Showing posts with label Larissa Shmailo novels. Show all posts
Showing posts with label Larissa Shmailo novels. Show all posts

Sunday, February 02, 2020

SLY BANG REVIEWED IN INTO THE VOID


Read Charles Rammelkamp's review of Sly Bang, which appears in the current issue of edgy print journal Into the Void.

Sly Bang by Larissa Shmailo
Reviewed by Charles Rammelkamp

“Sly Bang”
Novel
Spuyten Duyvil, 2019
$18.00, 198 pages
ISBN: 978-1-947980-98-3

Larissa Shmailo’s novel feels like a mash-up of William Burroughs’s paranoid mind-control fantasies and the kaleidoscopic space fantasies of superhero comic books. Indeed, the “sly bang” in the title alludes to the plot to destroy the universe by the – mad scientist? sui generis bad guy? – Prince Eugene (Genya) Ouspensky that the protagonist, Nora (as in Ibsen’s Doll House), aka, Larissa Ekaterina Anastasia Nikolayenvna Romanova, is determined to thwart. But this is not a traditional what-happens-next narrative, though by the end it does “feel” like a resolution has been reached.

But people die and come back to life all over the place, so who can tell, and we are often treated to flashbacks to World War II era concentration camps and Soviet gulags. Ouspensky pursues Nora/Larissa through the whole strange space-time warp of this science-ficitiony world. Ouspensky can read Nora’s mind, trying to control her. But “Larissa artfully dodges sex with Ouspensky by role-playing Anna and Vronsky, Lara and Zhivago, and he enjoys this.” Nora is an FBI agent (not necessarily a good thing, more sinister than salubrious) with telepathic, comic book superhero powers of her own.

Speaking of “sly,” Shmailo often makes these amusing, satirical references to the cornerstones of western civilization, from Heidegger and Nietzsche and Tolstoy to John Lennon and Patti Smith. “Hillary Clinton lay on the table wriggling, bound and gagged.” Johnny Depp provides occasional voiceover.

Shmailo uses a variety of literary forms in the construction of her novel. The book opens up, stage drama-like, with stage direction and setting and off-stage voices, as we encounter Nora masturbating on a leather couch.  As in a play, the dialogue is written:

MICHAEL:  Hey there!

NORA: Hello, Michael, are there walls between us, buildings, I hope?

MICHAEL: Yes, and I’ve triple-locked the door and bound my feet…

The writing then moves to a more conventional style of an omniscient narrator voice moving the story along. But don’t get used to any particular style! Shmailo seems to be having fun subverting readers’ expectations.

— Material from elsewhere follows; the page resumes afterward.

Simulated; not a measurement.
{"formula": "RbCeTe4", "space_group": "P4/nbm", "property": "effective masses", "method": {"name": "r²SCAN+rVV10 without spin–orbit coupling or phonons, as the bare bands' conductivity masses, averaged over each edge's carriers at 300 K", "program": "The DFT code and BoltzTraP2 26.3.1", "known_error": "We have no test on magnets or on f bands, whose masses depend strongly on the functional."}, "notes": ["A carrier's mass is the harmonic mean over directions.", "The distance to the next band is the least at one k-point, among the states within 0.1 eV of the edge.", "The masses are averaged over magnetic domains.", "Spin–orbit coupling on its heavy atoms can change the masses markedly.", "The moments are held in their order, which a real crystal may have lost at 300 K. Another order, even of nearly the same energy, can halve or double a heavy mass.", "Values are capped at 50 mₑ. A heavier mass is only rough, and the interpolation's noise can make it far too light.", "The remaining notes are on the crystal's structure and ground state.", "r²SCAN leaves the 4f electron of trivalent Ce at the Fermi level, which can make an insulator a metal. A partly filled 4f shell has several states in r²SCAN, and a calculation can end in one that is up to 0.1 eV per atom above the lowest.", "Beside the open 4f shell of trivalent Ce, Eu or Yb, the gap in r²SCAN+rVV10 usually opens at the 4f levels, and was 4 to 8 times too narrow in our tests on five oxides.", "r²SCAN+rVV10 can choose the wrong magnetic order, or give one to a crystal that really has none."], "caution": "Some of these results are doubtful; see the notes after them.", "values": {"electron_mass_mₑ": 2.9, "electron_masses_by_direction_mₑ": {"in the ab plane": 2.0, "along c": 48}, "electron_density_of_states_mass_mₑ": 7.0, "effective_density_of_conduction_states_at_300_K_per_cm3": 4.7e+20, "distance_to_the_next_conduction_band_of_its_spin_eV": 0.0, "hole_mass_mₑ": 1.8, "hole_masses_by_direction_mₑ": {"in the ab plane": 1.2, "along c": "over 50"}, "hole_density_of_states_mass_mₑ": 2.8, "effective_density_of_valence_states_at_300_K_per_cm3": 1.2e+20, "distance_to_the_next_valence_band_of_its_spin_eV": 0.0}, "structure": {"origin_choice": 2, "cell": {"a": 6.968, "c": 9.049}, "sites": [["Rb", "2a", 0.25, 0.25, 0], ["Ce", "2b", 0.25, 0.25, 0.5], ["Te", "8m", 0.1082, 0.8918, 0.2899]], "relaxed_in": "r²SCAN+rVV10", "starting_structure": "a calculated one from the Open Quantum Materials Database"}, "ground_state": {"method": "r²SCAN+rVV10", "program": "dft", "energy_above_hull_meV_per_atom": 5, "magnetic_order": "antiferromagnetic", "kind_of_order_is_decided_in_this_method": false}, "notes_on_the_results": {"notes": ["Holes: 1.23 mₑ in the ab plane and over 110 along c, with a harmonic mean of 1.84. Their density-of-states mass, with all bands and valleys, is 2.77 mₑ. At the edge's own wavevector, the next band of its spin lies 0.05 eV lower. Among the states within 0.1 eV of the edge, that vertical distance falls to zero.", "The conduction band may be cerium's 4f, which r²SCAN misplaces.", "The magnetic cell is twice as large as the crystal's primitive cell. That folds the bands, so the next band can be the same one, brought from another wavevector.", "The interpolation failed our checks on a uniform k-mesh of 72 points, so these masses are from one of 180, with any finer points near the band edges.", "The remaining notes are on the crystal's structure and ground state.", "The magnetic order is undecided, since the lowest states are too close to rank with confidence.", "The gap depends on the order: in r²SCAN+rVV10 and on the same k-points, another state, with a net moment of 1.0 μB per formula unit, has a gap that is 0.07 eV narrower.", "An earlier run with moments ended about 38 meV per atom below the ground state that is given, in a state of the electrons that the final runs didn't find again. So the crystal's energy is probably too high by about that, and the differences between its magnetic orders are in doubt."]}, "run_times": {"this_property": ["r²SCAN+rVV10 single point with band energies, 17 runs (24 atoms, 48 k-points, spin-polarised): from 6.1 min (bands at 26 k-points) to 27 min (bands at 384 k-points) on 16 vCPUs, summing to 4.4 h.", "BoltzTraP2, band interpolation and Boltzmann transport (24 atoms, 32 bands, 706 irreducible k-points): 25 s on 4 vCPUs (Intel Xeon).", "BoltzTraP2, band interpolation and Boltzmann transport (24 atoms, 32 bands, 1,936 irreducible k-points): 51 s on 32 vCPUs (AMD EPYC).", "Together these used 70 vCPU-hours."]}}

For just as easily, Shmailo will burst out into poetry, including sublime lyrics like HOW MY FAMILY SURVIVED THE CAMPS, Nora’s poem.

            Was micht nicht umbringt, macht mich starker:
            What does not kill me makes me stronger.
            Nietzsche said this about other things.
            Not this.

            How did my family survive the camps?
            Were they smarter, stronger than the rest?
            Were they lucky?
            Did luck exist in Dora-Nordhausen,
            Auschwitz and Bergen-Belsen?

This comes from an episode involving Nora’s mother, Leda, in which we read in Nora’s backstory, reminiscent of the “origin story” of so many comic book superheroes. Leda, we learn, conceives Nora in the Brooklyn neighborhood of Williamsburg in 1946 “with the last sex she will ever have.” Of course, Leda’s resentment about this is a factor later on.

But it’s best not to give away the plot, spoiler-like, especially as the plot, like a dream, is subject to the interpretation of every reader, which may be the ultimate point of Shmailo’s satire.  Still, after so much gore and blood and guts and sexual perversity, it’s hard not to smile at the fairy tale ending when the character Bensinck “dropped to one knee and took her hand” like Prince Charming swooning over Cinderella. Dim the lights. Shine a soft spot on the dude. With what seems the sincerity only an earnest fairy tale prince can display, he says to her, “No more undercover, no more faking it. Just us, and a quarter of the world’s land mass.” Hah!

And Nora, God bless her, having just a moment before read through a story she’s written about killing Ouspensky after he has an orgasm inside her (“ He starts fucking her with his tiny dick and Nora starts fantasizing about killing him and it turns her on.”), smiles sweetly and responds: “And create a world safe for our children, Albert? Or am I going too fast for you?”   

But wait, that’s not all! The story is followed by APPENDIX; NORA’S SLAA SEXUAL HARMS INVENTORY (FRAGMENT). Her sexual ideal? “I have sex with a man  whom I love and respect and trust and am attracted to and who loves and respects and trusts me and is attracted to me as part of a committed relationship and as a byproduct of sharing and partnership. Our sex is creative, playful, imaginative and hot. [following pages illegible]”  There follows a series of fragments about various men and her “reasons for getting involved.”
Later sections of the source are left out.